The birthday of Emma Ihrer, seen as principal founder of Germany’s proletarian women’s movement, observed with a doodle.

Emma Ihrer
Emma Ihrer would have been 166 this Wednesday [Dictionnaires et Encyclopédies sur 'Academic']

Described as a “prolific writer” and hailed as the principal founder of Germany’s proletarian women’s movement, Emma Ihrer was born 166 years ago this Wednesday.

In her honour, Google is changing its logo in Germany to a doodle, or illustration, of her and other women from 19th century Germany.

Ihrer questioned some of the most fundamental societal assumptions of the time. This is her story.

Trade union leader

  • A working woman. Ihrer worked as a milliner, or hat maker, in Berlin, and this put her in close contact with the problems faced by working women at the time.

  • Moved by their plight, Ihrer took up her pen and became a prolific writer, authoring several papers and journals on the need for, and ways in which women could achieve, full equality.

  • Public speaker. She first spoke in public at a meeting on morality among workers and offered her views on how to improve worker morality. In 1883 she founded the Aid Society for Women Manual Workers with the aim of representing its members in the workplace, offering loans in emergencies and paying disability benefits.

  • Government resistance. In 1885 she and three other women founded the Society for Protection of Women Workers’ Interests. The society functioned as a support group to which doctors and lawyers offered their services free of charge.

  • Her work brought her into conflict with the government, which landed her in court on more than one occasion. The government tried to dissolve her society in 1886, but she continued transmitting her ideals of a better society through speeches delivered in various cities, towns, and villages.

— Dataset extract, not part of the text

DFT results

[HSE06@PBE] magnesium telluride (space group P63mc), at 3 GPa: calculated E_g = 3.48 eV; vs observed: MgTe (phase not stated) at ambient pressure: band gap = 3.6 eV
[MACE-MPA-0 (machine-learned potential)] magnesium mercury sulfide MgHgS2 (space group P-4m2): volume = 25.1 Å³/atom
[PET-MAD-S 1.6+D3(BJ) (machine-learned potential)] AsIn2P (space group P-4m2): lowest optical phonon frequency at Γ (imaginary shown as negative) = 59.43 1/cm
[PBEsol+D3(BJ)] orthorhombic SiSe2 (space group Ibam) (remark: doubtful: it relaxed to a cell whose proportions differ from the given one's by over 8%): volume = 24.6 Å³/atom; vs observed: volume = 28.28 Å³/atom (diffraction)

  • She gained the support of the leadership of the Social Democratic Party and was regarded as one of the movement’s luminaries.

Societal assumptions

  • The value of women’s work. Ihrer questioned why women valued housework so highly when it was considered an inferior occupation by men.
  • She also critiqued “studies” that correlated the size of a person’s brain to their intelligence (supposedly “proving” that women were inferior). She famously stated that if that were the case, then whales could be sent to university instead.

  • Civic equality for women. In 1895 she called for a vote in parliament on granting full civic equality to women. She highlighted the divide between the bourgeois and proletarian female.

  • Ihrer was convinced that socialism would bring the social and economic emancipation of women. 

  • Her hard-fought battles brought women’s rights to the forefront of political discussions in the early 20th century and led to several legislative victories.